1. On 4 July 2025, I dismissed with costs a notice of appeal on the basis that it was incompetent, on the separate applications of each of the respondents: Byrne v Turner Freeman Lawyers [2025] NSWCA 146 (principal judgment). These reasons assume familiarity with the principal judgment.

2. In the penultimate paragraph of the principal judgment, I noted that both respondents sought their costs on an indemnity basis and had served offers of compromise under r 20.26 (read with r 51.47) of the Uniform Civil Procedure Rules 2005 (NSW) (UCPR) on the appellant on 27 May 2025. In circumstances where no submissions were advanced specifically in relation to the offers of compromise, I awarded costs to the respondents on the ordinary basis and directed that, if any party wished to press for a different order for costs, written submissions of no more than 3 pages should be provided to chambers by 9 July 2025, with any reply of the same length to be provided by 14 July 2025. I took that course with a view to giving the respondents an opportunity to press for an order for indemnity costs relying on their respective offers of compromise together with submissions to which the appellant would have an opportunity to respond.

3. On 9 July 2025, the first respondent provided written submissions in support of an order "that the appellant pay Turner Freeman's costs of the proceedings, including the motion filed on 27 May 2025, on an indemnity basis". On the same date, the second respondent provided submissions seeking an order that his costs of the proceeding be paid on an indemnity basis and as a specified gross sum pursuant to s 98(4)(c) of the Civil Procedure Act 2005 (NSW), and further submitting that the Court should consider whether the appellant's solicitor should be asked why those costs should not be ordered against him personally. The second respondent also sought leave to rely on a further affidavit of the second respondent's solicitor on the record, Ms Bartlett, affirmed on 9 July 2025, in support of that relief.

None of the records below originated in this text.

Q: What does GGA-PBEsol give for orthorhombic YRuSn<sub>2</sub>(001) surface in No. 63 (film thickness 7.4 Å)?
A: The work function Φ is 4.07 eV.

Task: estimate the GGA-PBEsol result for the (100) surface of Mo2Co3Si4 in Imm2 (7.7 Å film).
Answer: work function Φ 4.74 eV

Task: estimate the r²SCAN result for the (100) surface of BaMgSnAs2 in Cmc21 (9.1 Å film).
Answer: electron affinity 2.55 eV

Q: What does HSE06 give for Sn incorporated on the Al sublattice in tetragonal Pd<sub>2</sub>Au<sub>2</sub>Al in No. 139 (site fraction 1/5)?
A: The D(E) averaged from about 0.4 eV below to about 0.4 eV above E<sub>F</sub> is 0.262 states/eV per atom.

Q: What does PBEsol+DMFT give for a neutral Ti-on-Sc antisite in ScTiMn4 in F-43m (24-atom cell)?
A: The maximum long-time d-shell magnetic moment in the paramagnetic phase is 0.840 Bohr magnetons and the highest instantaneous on-site magnetic moment of the d electrons is 2.232 Bohr magnetons.

Q: What does GGA-PBEsol give for tetragonal Cu<sub>3</sub>In(100) surface in No. 139 (film thickness 5.7 Å) (remark: doubtful)?
A: The D(E) averaged from about 0.2 eV below to about 0.2 eV above E<sub>F</sub> is 0.368 states/eV per atom.

Task: estimate the HSE12s result for Sb incorporated on the B sublattice in chalcopyrite CuBS<sub>2</sub> (site fraction 1/8).
Answer: theoretical largest spacing between adjacent energy levels near the Fermi level 1.481 eV and theoretical electronic gap between occupied and empty levels 1.481 eV
In the lab, CuBS2 (I-42d) shows an optical gap of 3.61 eV (at an unstated temperature, by diffuse reflectance, on a powder).

Task: estimate the r²SCAN result for the (110) surface of TiAuAl in F-43m (12.8 Å film).
Answer: work function Φ 4.18 eV

Q: What does GGA-PBEsol give for tetragonal Pd<sub>5</sub>AuCu<sub>2</sub> in No. 139?
A: The enthalpy of formation is -0.06 eV/atom.

Q: What does r²SCAN give for Si incorporated on the Ga sublattice in monoclinic Nb<sub>5</sub>GaSb<sub>2</sub> in No. 15 (site fraction 1/4)?
A: The D(E) averaged from about 0.4 eV below to about 0.4 eV above E<sub>F</sub> is 0.544 states/eV per atom.

Task: estimate the EAM (force field) result for tetragonal TaPd<sub>2</sub>Cu in No. 123.
Answer: V/N 15.1 A^3/atom

Task: estimate the HSE03 result for Pb substituting for Pt in CaPt2O4 in P42/mmc (1 in 8).
Answer: D(E) averaged from about 0.4 eV below to about 0.4 eV above E<sub>F</sub> 0.505 states/eV per atom

Q: What does r²SCAN give for BaAu2SiSe4 in I222?
A: The theoretical largest spacing between adjacent energy levels near the Fermi level is 1.142 eV and the theoretical electronic gap between occupied and empty levels is 1.142 eV.

Q: What does r2SCAN+rVV10 give for tetragonal NaLiTe(100) surface in No. 129 (film thickness 11.2 Å)?
A: The electron affinity is 2.47 eV.

Task: estimate the HSE06 result for orthorhombic ScPtGa(010) surface in No. 62 (film thickness 8.7 Å).
Answer: D(E) averaged from about 0.2 eV below to about 0.2 eV above E<sub>F</sub> 0.396 states/eV per atom

Task: estimate the LDA result for the (100) surface of Li2SrAsH in Cmcm (6.3 Å film) (remark: doubtful: it includes the strain energy of another functional's geometry).
Answer: surface energy 0.80 J/m2

Q: What does r2SCAN+SOC give for a neutral Zn-on-Y antisite in YRhZn in P31m (27-atom cell, from the pure elements) (remark: doubtful: it includes the strain energy of another functional's geometry)?
A: The ΔE<sub>f</sub> is 1.90 eV.

Q: What does GGA-PBEsol give for Fe incorporated on the Co sublattice (site 2 of 2) in orthorhombic RhCo<sub>2</sub>Ni<sub>3</sub>Al<sub>6</sub> in No. 38 (site fraction 1/4)?
A: The substitution energy E<sub>sub</sub> is 0.28 eV.

Task: estimate the rVV10 result for Al substituting for Sn (site 2 of 2) in Sn2BiTaO6 in R3 (1 in 8).
Answer: substitution energy E<sub>sub</sub> -0.96 eV

Q: What does r²SCAN give for orthorhombic Ba<sub>5</sub>SrZrO<sub>8</sub> in No. 71?
A: The mean nearest-neighbour (NN) distance of barium for a coordination number of 6 is 2.714 angstrom.

Task: estimate the r²SCAN result for triclinic HgGa<sub>2</sub>Te<sub>2</sub>Se<sub>2</sub> in No. 1.
Answer: lattice constant a 5.980 angstrom, b-axis lattice constant 6.054 angstrom, lattice parameter c 7.021 angstrom, calculated density 6.058 g/cm3, average distance from each atom to its closest neighbor 2.531 angstrom and mean nearest-neighbour (NN) distance of gallium for a coordination number of 4 2.536 angstrom

Task: estimate the GGA-PBEsol result for In incorporated on the Sn sublattice (site 3 of 4) in monoclinic La<sub>3</sub>Ru<sub>2</sub>Sn<sub>7</sub> in No. 10 (site fraction 1/14).
Answer: substitution energy E<sub>sub</sub> 0.45 eV

Q: What does GGA-PBEsol give for rhombohedral SnGe<sub>5</sub>Si<sub>8</sub> in No. 160?
A: The D(E) averaged from about 0.4 eV below to about 0.4 eV above E<sub>F</sub> is 0.107 states/eV per atom.

Q: What does LDA give for the (010) surface of MnRh6Al5 in Cmmm (6.3 Å film)?
A: The total magnetic moment per atom is 0.34 μB/atom.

{"compound": "Si7 Sn1", "space_group": "Cm", "system": "neutral missing Si atom (site 1 of 7), 32-atom supercell, Si-rich conditions", "method": "DFT (PBE)", "remark": "doubtful: it includes the strain energy of another functional's geometry", "energy of formation [eV]": 2.59}
{"compound": "(0 1 0) Ge3 S1 Se1 Te1 surface", "space_group": "Cm", "system": "d_slab = 8.0 Å", "method": "rev-vdW-DF2", "remark": "doubtful: it includes the strain energy of another functional's geometry", "E_surf [J/m²]": 0.38}
{"compound": "orthorhombic GeS", "space_group": "Pnma", "system": "sheet, 3 layers", "method": "DFT (r2SCAN)", "electron affinity [eV]": 3.47, "experimental value": "GeS (Pnma): electron affinity = 4.11 eV (photoemission ionisation energy minus band gap)"}
{"compound": "KBiS2", "space_group": "R-3m", "system": "(11-20) surface, 8.3 Å film", "method": "PBEsol+D3(BJ)", "electron affinity [eV]": 2.46}
{"compound": "(1 1 0) Al1 Cu2 Ni1 surface", "space_group": "F-43m", "system": "d_slab = 10.1 Å", "method": "SevenNet-0 (machine-learned potential)", "E_surf [J/m²]": 1.37}
{"compound": "palladium monosilicide (PdSi)", "space_group": "P213", "method": "DFT (PBE)", "average DOS within approximately ±0.2 eV of the Fermi level [states/eV per atom]": 0.330}
{"compound": "(0 1 0) Ge1 N4 Si2 surface", "space_group": "P21/m", "system": "d_slab = 7.4 Å", "method": "DFT (PBE)", "electron affinity [eV]": 4.83}
{"compound": "(0 1 0) Ag3 Br4 Li1 surface", "space_group": "C2/m", "system": "d_slab = 8.2 Å", "method": "DFT (PBE)", "electron affinity [eV]": 3.98}
{"compound": "C1 In1 Mg1 Zr1", "space_group": "P-6m2", "system": "B substitutional on C, 1-in-8 replacement", "method": "DFT (PBEsol)", "average DOS within approximately ±0.4 eV of the Fermi level [states/eV per atom]": 0.331}
{"compound": "Co1 Cu3", "space_group": "Pm-3m", "method": "EAM (force field)", "aggregate shear-wave velocity V_S [km s⁻¹]": 2.503, "Debye temperature derived from elastic moduli [K]": 367.9}
{"compound": "Ru1 Si2", "space_group": "Fm-3m", "method": "PET-OMat-S (machine-learned potential)", "atomic volume [A^3/atom]": 15.3}
{"compound": "B2 C2 Y1", "space_group": "P4/mbm", "system": "Sr substitutional on Y, 1-in-8 replacement", "method": "DFT (PBE)", "energy of substitution [eV]": 1.04}
{"compound": "1T-SnSSe", "system": "nanosheet, 1L nanosheet", "method": "PBE0@PBE", "theoretical minimum vertical band gap [eV]": 2.896}
{"compound": "zinc-blende InP", "space_group": "F-43m", "system": "(110) surface, 8.4 Å film", "method": "DFT (PBEsol)", "valence band maximum below the vacuum level [eV]": 5.24, "experimental value": "ionisation energy = 5.69 eV ((110) face, photothreshold)"}
{"compound": "clausthalite (lead selenide)", "system": "(0 0 1) surface plane, d_slab = 12.4 Å", "method": "DFT (r2SCAN)", "valence band maximum below the vacuum level [eV]": 4.63}
{"compound": "R8 Sn", "space_group": "R-3", "system": "(11-20) surface, 18.3 Å film, hydrogen-capped", "method": "RPBE+D3", "remark": "doubtful", "E_vac − E_F [eV]": 4.12}
{"compound": "Au1 Be5", "space_group": "F-43m", "system": "Si substitutional on Be (6-fold site), Si doping level: 5%", "method": "DFT (PBEsol)", "average DOS within approximately ±0.4 eV of the Fermi level [states/eV per atom]": 0.174}
{"compound": "niobium monoxide (NbO)", "space_group": "Pm-3m", "system": "neutral missing O atom, 24-atom supercell, O-rich conditions", "method": "DFT (r2SCAN)", "energy of formation [eV]": 6.23}
{"compound": "Nb1 S1 Se1", "space_group": "P63mc", "system": "nanosheet, 1L nanosheet", "method": "PBE+D3(BJ)", "average DOS within approximately ±0.2 eV of the Fermi level [states/eV per atom]": 0.904}
{"compound": "(1 1 0) Al2 Co1 Ir1 surface", "space_group": "Fm-3m", "system": "d_slab = 8.3 Å", "method": "RPBE", "remark": "doubtful: it includes the strain energy of another functional's geometry", "E_surf [J/m²]": 1.96}
{"compound": "Ge8 Ti1 V2 W1", "space_group": "C222", "method": "MACE-MPA-0 (machine-learned potential)", "B_0 [GPa]": 152}
{"compound": "(0 0 1) Ge2 Si4 Ta3 surface", "space_group": "C222", "system": "d_slab = 13.3 Å", "method": "DFT (PBE)", "remark": "doubtful", "average DOS within approximately ±0.2 eV of the Fermi level [states/eV per atom]": 0.643}
{"compound": "CoMoGe2", "space_group": "P21", "method": "PET-OMat-S (machine-learned potential)", "atomic volume [A^3/atom]": 14.3}
{"compound": "Hf1 N3 Zr2", "space_group": "P-3m1", "system": "O substitutional on N (next to 3 Hf and 3 Zr), 1-in-12 replacement", "method": "DFT (r2SCAN)", "average DOS within approximately ±0.4 eV of the Fermi level [states/eV per atom]": 0.302}
{"compound": "(10-10) Pb2 Se1 Sn1 Te2 surface", "space_group": "P-3m1", "system": "d_slab = 7.8 Å", "method": "hybrid DFT (HSE06)", "theoretical band-gap energy [eV]": 1.11}
{"compound": "As1 Ga1 In1 P1", "space_group": "Pmc21", "method": "PBEsol+D3(BJ)", "remark": "doubtful: it includes the strain energy of another functional's geometry", "enthalpy of mixing ΔH_mix from the Pmc21 end members InGaP2 and InGaAs2 [meV/atom]": -4.401}
{"compound": "Fe2 Se1 Te3", "space_group": "Pm", "method": "DFT (r2SCAN)", "atomic volume [A^3/atom]": 20.1}
{"compound": "Ge1 H1 Sn1", "system": "nanosheet, bromine replacing the outermost hydrogen", "method": "r2SCAN+rVV10", "theoretical band-gap energy [eV]": 0.00}
{"compound": "platinum digermanide (PtGe2)", "space_group": "Pnnm", "method": "RPBE", "theoretical band-gap energy [eV]": 0.00, "experimental value": "band gap = 0 eV (metallic, no gap)"}
{"compound": "Co2NiSi6", "space_group": "Immm", "method": "DFT (PBEsol)", "ΔH_f [eV per atom]": -0.57}
{"compound": "indium oxide (In2O3)", "space_group": "C2/m", "system": "(0 0 1) surface plane, d_slab = 19.8 Å", "method": "DFT (PBEsol)", "theoretical minimum vertical band gap [eV]": 0.799, "experimental value": "bulk In2O3 (Ia-3): optical gap = 3.7 eV (roughly, the onset of strong absorption, above a weak onset, at an unstated temperature)"}
{"compound": "In3Al2P5", "space_group": "Imm2", "system": "neutral P vacancy (site 1 of 3), 30-atom cell, from the pure elements", "method": "DFT (PBE)", "remark": "doubtful: it includes the strain energy of another functional's geometry", "energy of formation [eV]": 2.51}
Crystal	Symmetry	Method	Remark	Result
ordered MoOBr0.5Cl3.5	P1	r2SCAN+D3(BJ)	doubtful	directional harmonic mean hole mass ⟨1/mh*⟩⁻¹ 7.733 mₑ
PdRb2SeTe	Imm2	LDA	-	directional harmonic mean hole mass ⟨1/mh*⟩⁻¹ 0.862 mₑ
K2SrCd2S4 (potassium strontium cadmium sulfide)	C2/m	r2SCAN	doubtful	directional harmonic mean hole mass ⟨1/mh*⟩⁻¹ 1.064 mₑ
ScInCdSe3 (scandium indium cadmium selenide)	Cmcm	PBEsol	doubtful	directional harmonic mean hole mass ⟨1/mh*⟩⁻¹ 0.425 mₑ
BCu2GaS4	I-4	PBEsol	-	directional harmonic mean hole mass ⟨1/mh*⟩⁻¹ 0.865 mₑ; polycrystalline shear modulus in the Voigt-Reuss-Hill approximation 48.42 GPa; Hill-averaged Young's modulus 125.8 GPa; ω_max(Γ) of the simulation cell 610.1 1/cm; mixing energy relative to CuBS2 and CuGaS2 in the I-42d structure 9.103 meV per atom; ν_VRH 0.299
ordered In0.8Al0.2P0.8As0.2	I-4m2	SCAN+rVV10	-	directional harmonic mean hole mass ⟨1/mh*⟩⁻¹ 0.191 mₑ
In2GaAl3P6 (indium gallium aluminum phosphide)	P-4m2	r2SCAN	-	directional harmonic mean hole mass ⟨1/mh*⟩⁻¹ 0.295 mₑ
ordered Cs0.5K0.5LiSnS2	Cm	r2SCAN+D3(BJ)-ATM	-	directional harmonic mean hole mass ⟨1/mh*⟩⁻¹ 1.442 mₑ
Pb5SSe3Te	R3m	r2SCAN	doubtful	directional harmonic mean hole mass ⟨1/mh*⟩⁻¹ 0.145 mₑ
Pb2CdSnS4	R3m	PBEsol	doubtful: the gap is so narrow that the bands may be inverted	directional harmonic mean hole mass ⟨1/mh*⟩⁻¹ 0.257 mₑ
FGaO4W	P4/nmm	PBEsol	-	directional harmonic mean hole mass ⟨1/mh*⟩⁻¹ 2.224 mₑ; polycrystalline shear modulus in the Voigt-Reuss-Hill approximation 46.74 GPa; Hill-averaged Young's modulus 121.5 GPa; C11 223.0 GPa; C12 82.06 GPa; C13 60.25 GPa
Cl6CsGeK	F-43m	LDA	doubtful	directional harmonic mean hole mass ⟨1/mh*⟩⁻¹ 1.662 mₑ
CaAg2SnSe4	I-4	r2SCAN	doubtful	directional harmonic mean hole mass ⟨1/mh*⟩⁻¹ 0.800 mₑ
TiGe3C4	P3m1	LDA	-	directional harmonic mean hole mass ⟨1/mh*⟩⁻¹ 0.534 mₑ
ordered Al0.25Ga0.75Te0.25Se0.5S0.25	Pm	HSE06+D3(BJ)	-	directional harmonic mean hole mass ⟨1/mh*⟩⁻¹ 0.330 mₑ; polycrystalline shear modulus in the Voigt-Reuss-Hill approximation 21.38 GPa; Hill-averaged Young's modulus 53.22 GPa; ω_max(Γ) of the simulation cell 442.3 1/cm; mixing energy relative to Ga4TeSe2S and Al4TeSe2S in the Pm structure 3.394 meV per atom; ν_VRH 0.244
BeHg2Te3 (beryllium mercury telluride)	Cmc21	PBEsol	-	directional harmonic mean hole mass ⟨1/mh*⟩⁻¹ 0.122 mₑ; polycrystalline shear modulus in the Voigt-Reuss-Hill approximation 19.88 GPa; Hill-averaged Young's modulus 52.29 GPa; ν_VRH 0.315; isotropic aggregate VP 3.146 km s⁻¹
ordered ZrPtGe0.5Si0.5	R3m	PBEsol	-	directional harmonic mean hole mass ⟨1/mh*⟩⁻¹ 0.442 mₑ; polycrystalline shear modulus in the Voigt-Reuss-Hill approximation 66.29 GPa; Hill-averaged Young's modulus 175.2 GPa; C11 258.9 GPa; C12 120.2 GPa
ordered Si0.25Ge0.75SSe	P1	r2SCAN+D3(BJ)-ATM	-	directional harmonic mean hole mass ⟨1/mh*⟩⁻¹ 1.024 mₑ
BaAg2SiS3Se	Cm	HLE16	-	directional harmonic mean hole mass ⟨1/mh*⟩⁻¹ 0.711 mₑ
MgSnAsSb	R3m	r2SCAN	-	directional harmonic mean hole mass ⟨1/mh*⟩⁻¹ 0.137 mₑ
KO5SbZr	C2/c	PBEsol	doubtful	directional harmonic mean hole mass ⟨1/mh*⟩⁻¹ 0.732 mₑ
CdBe6S7	R3m	r2SCAN	-	directional harmonic mean hole mass ⟨1/mh*⟩⁻¹ 0.748 mₑ
Al3Ga2InS3Se3	P31m	LDA	-	directional harmonic mean hole mass ⟨1/mh*⟩⁻¹ 0.389 mₑ; mixing energy relative to GaAlSeS and InAlSeS in the P3m1 structure 1.367 meV per atom; polycrystalline shear modulus in the Voigt-Reuss-Hill approximation 20.32 GPa; Hill-averaged Young's modulus 51.37 GPa; ω_max(Γ) of the simulation cell 427.1 1/cm; ν_VRH 0.264
Ca4N2HBr	R-3m	TASK	doubtful	directional harmonic mean hole mass ⟨1/mh*⟩⁻¹ 3.361 mₑ
ordered SrLuCuSe1.5S1.5	Cm	PBEsol	-	directional harmonic mean hole mass ⟨1/mh*⟩⁻¹ 0.471 mₑ; polycrystalline shear modulus in the Voigt-Reuss-Hill approximation 31.33 GPa; Hill-averaged Young's modulus 79.83 GPa; ω_max(Γ) of the simulation cell 287.1 1/cm; mixing energy relative to SrLuCuSe3 and SrLuCuS3 in the Cmcm structure 3.520 meV per atom; ν_VRH 0.274
ordered Hg0.75Zn0.25S0.75Se0.25	P3m1	mTASK	-	directional harmonic mean hole mass ⟨1/mh*⟩⁻¹ 0.232 mₑ
TiSiO4	I-4	WC	doubtful	directional harmonic mean hole mass ⟨1/mh*⟩⁻¹ 1.525 mₑ
ordered Mg0.6Zn0.4Se0.4Te0.6	Imm2	mBJ	-	directional harmonic mean hole mass ⟨1/mh*⟩⁻¹ 0.551 mₑ
Mg2Hf3GeO10	Cm	r2SCAN	doubtful	directional harmonic mean hole mass ⟨1/mh*⟩⁻¹ 1.142 mₑ
CdHg2ZnSTe3	Amm2	HISS	-	directional harmonic mean hole mass ⟨1/mh*⟩⁻¹ 0.163 mₑ; mixing energy relative to Cd3ZnSTe3 and Hg3ZnSTe3 in the Amm2 structure 10.17 meV per atom
ordered BeCdS0.5Te1.5	P-4m2	MS0	-	directional harmonic mean hole mass ⟨1/mh*⟩⁻¹ 0.298 mₑ
LiTiIrSn	F-43m	PBEsol	-	directional harmonic mean hole mass ⟨1/mh*⟩⁻¹ 0.802 mₑ; polycrystalline shear modulus in the Voigt-Reuss-Hill approximation 73.50 GPa; Hill-averaged Young's modulus 190.8 GPa; C11 217.9 GPa; C12 126.7 GPa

4. On 11 July 2025, I received submissions from the appellant, contending that the appropriate costs order was the one I had made but adding an exclusion with respect to the costs incurred after the delivery of the principal judgment. The appellant resisted the second respondent's application for a gross sum costs order and resisted any consideration of a personal costs order against his solicitor. The appellant did not directly address the offers of compromise made pursuant to the UCPR.

5. Ordinarily, an application under r 36.16 of the UCPR is required to vary the Court's orders. Consistently with order (3) of the orders I made on 4 July 2025, I treated the respondents' respective submissions as applications to vary order (2) of those orders.